Dirichlet-Neumann bracketing for a class of banded Toeplitz matrices

TL;DR

This paper investigates boundary conditions for self-adjoint banded Toeplitz matrices, establishing the existence of Dirichlet-Neumann bracketing conditions for a specific class including powers of the discrete Laplacian, and providing spectral gap bounds.

Contribution

It introduces boundary conditions satisfying Dirichlet-Neumann bracketing for a class of banded Toeplitz matrices, including integer powers of the discrete Laplacian, and derives spectral gap estimates.

Findings

Existence of boundary conditions satisfying Dirichlet-Neumann bracketing for certain Toeplitz matrices.

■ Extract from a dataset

[1.259, 1.78, 0.629], [0.0, 9.792, 0.629], [1.259, 5.341, 0.629], [0.0, 2.67, 0.629], [1.259, 8.902, 0.629], [0.0, 6.231, 0.629], [0.0, 3.561, 1.888], [3.777, 0.89, 1.888], [0.0, 7.121, 1.888], [3.777, 4.451, 1.888], [0.0, 0.0, 1.888], [3.777, 8.011, 1.888], [2.518, 3.561, 1.888], [1.259, 0.89, 1.888], [2.518, 7.121, 1.888], [1.259, 4.451, 1.888], [2.518, 0.0, 1.888], [1.259, 8.011, 1.888], [1.259, 5.341, 3.147], [0.0, 2.67, 3.147], [1.259, 8.902, 3.147], [0.0, 6.231, 3.147], [1.259, 1.78, 3.147], [0.0, 9.792, 3.147], [3.777, 5.341, 3.147], [2.518, 2.67, 3.147], [3.777, 8.902, 3.147], [2.518, 6.231, 3.147], [3.777, 1.78, 3.147], [2.518, 9.792, 3.147], [5.033, 7.126, 4.401], [3.773, 8.011, 4.397], [2.519, 3.56, 4.403], [1.26, 8.013, 4.407], [2.516, 7.123, 4.409], [3.776, 0.891, 4.408], [-0.0, -0.001, 4.404], [-0.001, 3.563, 4.408], [2.515, 0.002, 4.41], [3.776, 4.448, 4.412], [1.261, 4.447, 4.403], [1.257, 0.892, 4.408], [1.262, 8.903, 5.654], [3.776, 8.898, 5.647], [2.511, 2.674, 5.653], [5.033, 6.234, 5.658], [5.038, 9.792, 5.653], [1.254, 5.346, 5.656], [3.772, 1.784, 5.664], [1.255, 1.781, 5.667], [5.032, 2.672, 5.66], [3.781, 5.343, 5.668], [2.519, 9.788, 5.665], [2.524, 6.223, 5.668], [3.782, 8.01, 6.898], [0.007, 7.124, 6.907], [1.249, 4.471, 6.917], [0.009, 0.026, 6.913], [2.512, 3.595, 6.917], [1.274, 7.976, 6.917], [1.272, 0.871, 6.934], [3.772, 0.869, 6.93], [5.037, 3.595, 6.939], [2.529, 7.127, 6.947], [2.525, -0.004, 6.954], [3.782, 4.444, 6.952], [1.27, 8.971, 8.03], [2.505, 2.635, 8.042], [5.032, 2.613, 8.069], [0.05, 9.765, 8.067], [3.775, 1.833, 8.114], [1.248, 1.812, 8.132], [3.824, 8.923, 8.132], [3.765, 5.402, 8.151], [2.506, 9.716, 8.172], [2.541, 6.174, 8.178], [5.02, 6.218, 8.18], [1.26, 5.366, 8.182], [4.6, 7.773, 9.533], [4.977, 1.734, 9.767], [1.124, 9.69, 9.784], [2.535, 2.121, 9.799], [1.625, 4.284, 9.861], [3.394, 5.904, 10.106], [3.751, 10.506, 10.598], [1.985, 7.714, 10.853], [4.298, 3.67, 11.008], [1.295, 0.963, 11.501], [0.921, 5.433, 11.755], [4.708, 8.154, 11.79], [3.505, 1.768, 12.187], [2.308, 9.604, 12.257], [3.742, 6.062, 12.538], [1.931, 3.526, 12.782], [4.52, 9.987, 13.249], [1.213, 7.414, 13.426], [4.729, 3.866, 13.687], [0.913, 1.183, 13.745], [3.434, 8.07, 14.195], [2.232, 5.386, 14.217], [3.702, 1.838, 14.509], [1.995, 9.946, 14.716], [4.51, 5.694, 15.186], [1.183, 3.12, 15.396], [4.752, 10.256, 15.688], [0.914, 7.571, 15.701], [3.426, 3.774, 16.157], [2.213, 1.093, 16.217], [3.733, 8.226, 16.472], [1.997, 5.655, 16.656], [4.444, 1.433, 17.125]]}, "structure_relaxed_in_r2scan": 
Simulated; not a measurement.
{"material": "amorphous SiO₂/largely crystalline HfO₂ with an oxide layer of 50% Mg and 50% U", "family": "dipole layers between amorphous silica and largely crystalline hafnia", "design": {"dopant": "U", "codopant": "Mg", "share": 50}, "added_cations_1e14_per_cm2": {"Mg": 3.63, "U": 3.63}, "method": "Learned potentials made this structure. NEP89 quenched the two films, and PET-MAD relaxed them, and then, with every mass set to 25 u, melted the middle of the stack at 5000 K, held it at 3200 K for 4.5 ps, cooled it to 1400 K in 9 ps and then to 100 K, and relaxed it. r²SCAN at 500 eV (PAW, Γ point, dipole correction) then relaxed it for up to 12 steps, towards 0.12 eV/Å. Atoms tagged 0 stayed where the potentials put them, and those tagged 2 moved as one body. The undoped stacks' and crystalline oxides' values were calculated beforehand in the DFT code, with the same PAW files. A threshold shift is the vacuum step of a blank, which is the same stack with a layer of HfO₂, less this stack's.", "check_against_measurements": "This method missed its check: for six elements, differences between mean shifts were 0.32 V off, where 0.25 was allowed and predicting no change gives 0.44. That supports a large change's direction, and not its size. The other quantities are unchecked. No measured shift was compared for U.", "limits": "There is no silicon channel, gate metal or fixed charge, and the layer was put at the interface by hand. The potentials have no explicit long-range electrostatics. PET-MAD's energies favour large dipoles more than r²SCAN's do, so it probably exaggerates differences between layers. The slab's free faces can set its gap. The melt's height is fixed by an assumed volume for each oxide, which the added thickness mostly repeats.", "note": "This is one small glass. Its step scatters from glass to glass by 0.6 to 1.2 V, depending on the layer, so only the mean of many is a prediction. A state's shares are as the DFT code divides it among the atoms, and another division would give other shares.", "zero_of_the_shifts": "The blank only adds HfO₂ to HfO₂, which should shift nothing, yet its vacuum step lies 0.26 ± 0.05 V from that of the stack with no layer, for an unknown cause. So the zero of these shifts is unsure by about that much, and those from the blank were mostly more negative than the measured ones.", "threshold_shift_of_all_cells_V": {"mean": -0.366, "standard_error": 0.068, "cells": 126, "mean_from_the_stack_with_no_layer": -0.092}, "r2SCAN": {"vacuum_step_hafnia_less_silica_eV": -1.366, "slab_gap_eV": 0.857, "highest_filled_state_shares": {"Si": 0.04, "O": 0.94, "Hf": 0.0, "Mg": 0.02, "U": 0.0}, "lowest_empty_state_shares": {"Si": 0.0, "O": 0.12, "Hf": 0.0, "Mg": 0.0, "U": 0.88}, "threshold_shift_V": 0.514, "largest_force_left_eV_per_angstrom": 0.06, "dopants": {"Mg": {"effective_coordination_number": 3.82, "oxygen_bond_angstrom": 1.997, "share_of_its_oxygens_on_Si": 0.53, "share_of_its_oxygens_on_Hf": 0.4}, "U": {"effective_coordination_number": 4.83, "oxygen_bond_angstrom": 2.053, "share_of_its_oxygens_on_Si": 0.28, "share_of_its_oxygens_on_Hf": 0.44}}, "Si_O_Si_bridges": 42, "oxygens_on_one_Si": 12, "O_O_bonds": 0}, "structure_from_the_learned_potentials": {"cell_angstrom": [10.5, 10.5, 29.0], "elements": "Si O Si O O O O O O Si O O O O Si Si O Si O Si O O O O Si O Si Si O O Si O O Si Si Si O O O Si O Si O O O Si Si Si Si O O O O O O O O O O O Si Si O O Si O O Si O O O O O O O Hf Hf O O Hf O O O Hf O O Hf O Hf O O Hf O Hf O O Hf Hf O O Hf O O Hf O O O O Hf Hf Hf O O O O O Hf O Hf O O O O O O O O Hf Hf O O O Hf Hf Hf O O O O O O Hf Hf O O O Mg O U O O Mg Mg O U O O O U O O O O O Mg U O O", "tags": "000101000011010100011110011110011111011001010010000110010001110111100011112121111121212121212111112212112121222211122122222112111221221212221222111111111111111111111111", "positions_angstrom": [[9.522, 5.212, 6.376], [1.116, 10.161, 7.587], [8.882, 2.516, 6.37], [2.589, 9.746, 12.053], [2.77, 6.05, 5.544], [8.309, 2.906, 12.435], [8.828, 3.955, 5.593], [6.67, 3.954, 8.942], [2.35, 8.626, 5.662], [1.227, 9.735, 5.997], [4.048, 8.552, 14.583], [9.352, 5.367, 12.477], [7.623, 1.512, 6.103], [4.52, 8.219, 10.112], [9.323, 7.994, 6.316], [3.379, 4.424, 9.117], [2.025, 3.406, 5.282], [4.542, 7.228, 8.827], [2.175, 1.933, 7.332], [3.069, 0.373, 11.039], [6.206, 2.36, 10.903], [0.776, 1.83, 9.499], [2.549, 1.877, 11.431], [5.944, 7.46, 8.008], [6.15, 8.318, 6.628], [4.732, 0.186, 11.138], [9.429, 6.935, 12.008], [10.36, 7.976, 9.41], [2.8, 0.248, 9.434], [8.635, 5.38, 7.744], [1.447, 2.0, 5.875], [6.874, 9.355, 10.169], [4.699, 3.197, 16.088], [0.203, 8.341, 14.257], [9.336, 3.951, 11.712], [1.424, 2.786, 10.677], [1.71, 0.561, 5.154], [4.258, 3.102, 9.372], [5.566, 8.72, 12.492], [3.375, 7.465, 6.112], [9.518, 6.581, 5.534], [7.378, 1.731, 11.813], [7.717, 8.217, 6.208], [4.245, 5.758, 9.471], [3.365, 7.484, 7.738], [2.111, 4.739, 6.258], [6.471, 8.291, 16.21], [8.258, 4.146, 8.719], [6.875, 0.624, 7.269], [3.033, 4.495, 7.553], [9.944, 7.774, 7.822], [6.735, 0.811, 13.017], [0.3, 3.25, 11.723], [5.924, 9.937, 6.721], [8.842, 2.826, 7.968], [9.622, 9.376, 9.869], [4.935, 7.755, 5.657], [0.576, 4.932, 6.756], [10.242, 9.147, 5.628], [1.387, 7.948, 9.801], [8.238, 10.145, 9.729], [5.794, 2.682, 9.382], [5.98, 1.523, 8.261], [9.634, 6.874, 10.397], [5.477, 9.233, 10.938], [8.922, 4.184, 10.17], [8.22, 7.853, 12.436], [1.67, 0.915, 8.485], [10.326, 1.927, 5.998], [8.086, 10.448, 8.114], [2.07, 4.155, 10.039], [6.646, 9.453, 15.024], [5.784, 5.106, 13.21], [1.431, 8.074, 15.316], [1.364, 4.663, 23.841], [1.314, 10.418, 18.507], [8.37, 6.108, 22.311], [9.372, 7.725, 14.946], [4.975, 8.909, 19.586], [10.118, 7.738, 19.762], [8.356, 6.341, 20.134], [1.391, 1.124, 20.129], [6.613, 2.272, 21.835], [9.996, 2.522, 19.697], [1.358, 2.22, 23.778], [2.718, 6.573, 17.992], [3.113, 3.516, 23.418], [1.416, 8.883, 19.978], [6.614, 3.522, 23.422], [1.294, 6.312, 20.109], [4.868, 9.914, 23.838], [3.196, 2.522, 19.777], [10.111, 7.515, 21.82], [3.133, 7.714, 19.712], [8.659, 0.964, 20.126], [3.403, 6.746, 12.65], [4.752, 10.466, 18.288], [8.427, 10.356, 18.476], [6.618, 10.242, 22.024], [8.37, 9.92, 23.836], [5.074, 4.879, 17.36], [3.118, 4.986, 22.026], [3.078, 1.333, 18.104], [6.543, 7.547, 19.716], [10.114, 10.242, 22.014], [1.396, 3.632, 19.729], [3.112, 2.265, 21.83], [8.384, 3.65, 19.943], [4.868, 0.857, 22.316], [10.118, 8.769, 23.404], [1.365, 0.854, 22.303], [10.106, 2.269, 21.824], [8.999, 10.228, 16.316], [6.459, 6.943, 15.291], [6.443, 6.137, 18.27], [8.366, 2.227, 23.787], [4.868, 6.105, 22.314], [4.566, 0.585, 16.095], [3.119, 8.768, 23.408], [6.628, 7.52, 21.829], [3.121, 7.514, 21.825], [3.12, 10.238, 22.017], [4.862, 4.666, 23.846], [6.875, 3.916, 17.356], [10.123, 1.21, 18.079], [1.367, 7.472, 23.773], [4.623, 1.059, 20.06], [3.146, 7.823, 16.36], [8.259, 4.921, 18.533], [8.377, 7.476, 23.786], [6.617, 4.993, 22.032], [1.514, 0.524, 16.319], [8.365, 0.861, 22.309], [1.367, 6.1, 22.307], [1.193, 5.054, 18.359], [4.86, 2.223, 23.791], [4.142, 3.991, 18.838], [4.873, 7.473, 23.784], [8.367, 4.671, 23.842], [10.116, 4.987, 22.022], [4.77, 6.495, 20.246], [6.623, 8.77, 23.414], [10.113, 3.516, 23.414], [1.368, 9.914, 23.828], [3.631, 1.32, 13.942], [10.226, 9.119, 18.198], [6.564, 2.184, 16.517], [0.763, 2.459, 14.901], [2.947, 2.118, 15.964], [5.066, 8.541, 16.983], [8.311, 0.89, 10.772], [9.451, 7.938, 16.805], [2.073, 7.94, 11.583], [2.92, 9.194, 17.971], [4.978, 6.649, 13.728], [10.015, 6.46, 18.085], [10.222, 9.897, 13.996], [0.37, 7.575, 12.766], [4.95, 10.36, 13.92], [6.624, 0.643, 17.888], [10.008, 3.947, 18.014], [4.063, 6.068, 15.843], [7.585, 8.384, 17.386], [8.24, 2.029, 15.478], [8.242, 9.091, 13.865], [9.996, 1.178, 15.545], [2.141, 3.692, 16.903], [8.247, 8.838, 19.822]]}, "structure_after_r2SCAN": {"cell_angstrom": [10.5, 10.5, 29.0], "elements": "Si O Si O O O O O O Si O O O O Si Si O Si O Si O O O O Si O Si Si O O Si O O Si Si Si O O O Si O Si O O O Si Si Si Si O O O O O O O O O O O Si Si O O Si O O Si O O O O O O O Hf Hf O O Hf O O O Hf O O Hf O Hf O O Hf O Hf O O Hf Hf O O Hf O O Hf O O O O Hf Hf Hf O O O O O Hf O Hf O O O O O O O O Hf Hf O O O Hf Hf Hf O O O O O O Hf Hf O O O Mg O U O O Mg Mg O U O O O U O O O O O Mg U O O", "tags": "000101000011010100011110011110011111011001010010000110010001110111100011112121111121212121212111112212112121222211122122222112111221221212221222111111111111111111111111", "positions_angstrom": [[9.522, 5.212, 6.376], [1.116, 10.161, 7.587], [8.882, 2.516, 6.37], [2.788, 9.786, 12.127], [2.77, 6.05, 5.544], [8.302, 2.91, 12.406], [8.828, 3.955, 5.593], [6.67, 3.954, 8.942], [2.35, 8.626, 5.662], [1.227, 9.735, 5.997], [4.067, 8.388, 14.345], [9.372, 5.382, 12.447], [7.623, 1.512, 6.103], [4.494, 8.254, 10.078], [9.323, 7.994, 6.316], [3.378, 4.429, 9.111], [2.025, 3.406, 5.282], [4.542, 7.228, 8.827], [2.175, 1.933, 7.332], [3.122, 0.413, 11.006], [6.192, 2.374, 10.89], [0.772, 1.83, 9.495], [2.543, 1.88, 11.403], [5.944, 7.46, 8.008], [6.15, 8.318, 6.628], [4.784, 0.207, 11.037], [9.449, 6.937, 11.92], [10.394, 7.994, 9.382], [2.786, 0.221, 9.438], [8.635, 5.38, 7.744], [1.447, 2.0, 5.875], [6.912, 9.324, 10.094], [4.724, 2.928, 15.976], [0.224, 8.334, 14.099], [9.339, 3.953, 11.697], [1.415, 2.799, 10.657], [1.71, 0.561, 5.154], [4.249, 3.1, 9.361], [5.621, 8.709, 12.379], [3.375, 7.465, 6.112], [9.518, 6.581, 5.534], [7.364, 1.737, 11.786], [7.717, 8.217, 6.208], [4.25, 5.763, 9.479], [3.365, 7.484, 7.738], [2.111, 4.739, 6.258], [6.376, 8.282, 15.992], [8.258, 4.146, 8.719], [6.875, 0.624, 7.269], [3.033, 4.495, 7.553], [9.944, 7.774, 7.822], [6.711, 0.791, 12.959], [0.301, 3.242, 11.727], [5.924, 9.937, 6.721], [8.842, 2.826, 7.968], [9.664, 9.393, 9.87], [4.935, 7.755, 5.657], [0.576, 4.932, 6.756], [10.242, 9.147, 5.628], [1.42, 7.993, 9.778], [8.276, 10.145, 9.708], [5.788, 2.69, 9.366], [5.98, 1.523, 8.261], [9.665, 6.857, 10.32], [5.517, 9.245, 10.833], [8.938, 4.186, 10.161], [8.244, 7.867, 12.332], [1.67, 0.915, 8.485], [10.326, 1.927, 5.998], [8.086, 10.448, 8.114], [2.066, 4.164, 10.036], [6.504, 9.518, 14.89], [5.743, 4.965, 13.093], [1.47, 8.036, 15.097], [1.192, 4.544, 23.584], [1.168, 10.267, 18.297], [8.197, 5.988, 22.054], [9.393, 7.715, 14.758], [4.849, 8.814, 19.339], [9.941, 7.643, 19.532], [8.213, 6.253, 19.876], [1.213, 1.013, 19.869], [6.44, 2.153, 21.578], [9.864, 2.415, 19.449], [1.186, 2.1, 23.522], [2.622, 6.459, 17.745], [2.941, 3.396, 23.161], [1.245, 8.769, 19.737], [6.442, 3.403, 23.165], [1.147, 6.209, 19.85], [4.695, 9.794, 23.581], [3.054, 2.42, 19.536], [9.939, 7.396, 21.563], [2.995, 7.602, 19.479], [8.504, 0.874, 19.833], [3.431, 6.609, 12.439], [4.591, 10.364, 18.058], [8.26, 10.247, 18.211], [6.445, 10.123, 21.768], [8.198, 9.8, 23.579], [4.997, 4.718, 17.188], [2.945, 4.867, 21.769], [2.898, 1.247, 17.824], [6.392, 7.435, 19.484], [9.942, 10.122, 21.757], [1.284, 3.529, 19.47], [2.94, 2.146, 21.573], [8.289, 3.575, 19.693], [4.695, 0.737, 22.059], [9.945, 8.649, 23.147], [1.193, 0.734, 22.046], [9.934, 2.15, 21.567], [8.787, 10.177, 16.018], [6.504, 6.986, 15.018], [6.322, 6.025, 18.023], [8.193, 2.108, 23.53], [4.695, 5.985, 22.058], [4.148, 0.293, 15.746], [2.946, 8.648, 23.151], [6.455, 7.401, 21.572], [2.949, 7.394, 21.568], [2.947, 10.119, 21.76], [4.689, 4.546, 23.589], [6.834, 3.822, 17.104], [9.972, 1.11, 17.784], [1.195, 7.352, 23.516], [4.447, 0.922, 19.793], [3.133, 7.695, 16.156], [8.181, 4.835, 18.282], [8.205, 7.357, 23.529], [6.444, 4.873, 21.775], [1.272, 0.315, 16.116], [8.193, 0.741, 22.052], [1.194, 5.98, 22.05], [1.084, 4.968, 18.132], [4.688, 2.103, 23.535], [4.142, 3.836, 18.709], [4.7, 7.353, 23.527], [8.194, 4.551, 23.586], [9.944, 4.867, 21.765], [4.608, 6.395, 19.973], [6.45, 8.65, 23.157], [9.94, 3.397, 23.157], [1.196, 9.794, 23.572], [3.912, 1.475, 13.635], [10.05, 9.03, 17.954], [6.662, 2.107, 16.26], [1.144, 2.377, 14.752], [2.877, 2.107, 15.72], [4.978, 8.451, 16.782], [8.3, 0.889, 10.751], [9.315, 7.789, 16.603], [2.17, 7.933, 11.518], [2.802, 9.081, 17.762], [5.006, 6.561, 13.52], [9.883, 6.352, 17.847], [10.266, 9.912, 13.873], [0.408, 7.595, 12.616], [4.81, 10.306, 13.691], [6.45, 0.534, 17.544], [9.922, 3.832, 17.744], [4.109, 5.955, 15.628], [7.485, 8.313, 17.165], [8.435, 2.114, 15.276], [8.174, 9.088, 13.787], [10.019, 1.068, 15.419], [2.242, 3.742, 16.721], [8.083, 8.75, 19.584]]}, "run_times": ["melt and quench of 2 cells with the learned potential PET-MAD, 64 runs (168 atoms): 2,465 to 4,937 s each on 4 vCPUs (AMD EPYC, Intel Xeon).", "r²SCAN relaxation, 128 runs (168 atoms): 427 to 2,432 s each on 16 vCPUs (AMD EPYC, Intel Xeon).", "HSE06 single point, 4 runs (168 atoms): 837 to 1,033 s each on 16 vCPUs (AMD EPYC)."]}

Lower bounds on the spectral gap above the lowest eigenvalue.

Application to matrices including powers of the discrete Laplacian.

Abstract

We consider boundary conditions of self-adjoint banded Toeplitz matrices. We ask if boundary conditions exist for banded self-adjoint Toeplitz matrices which satisfy operator inequalities of Dirichlet-Neumann bracketing type. For a special class of banded Toeplitz matrices including integer powers of the discrete Laplacian we find such boundary conditions. Moreover, for this class we give a lower bound on the spectral gap above the lowest eigenvalue.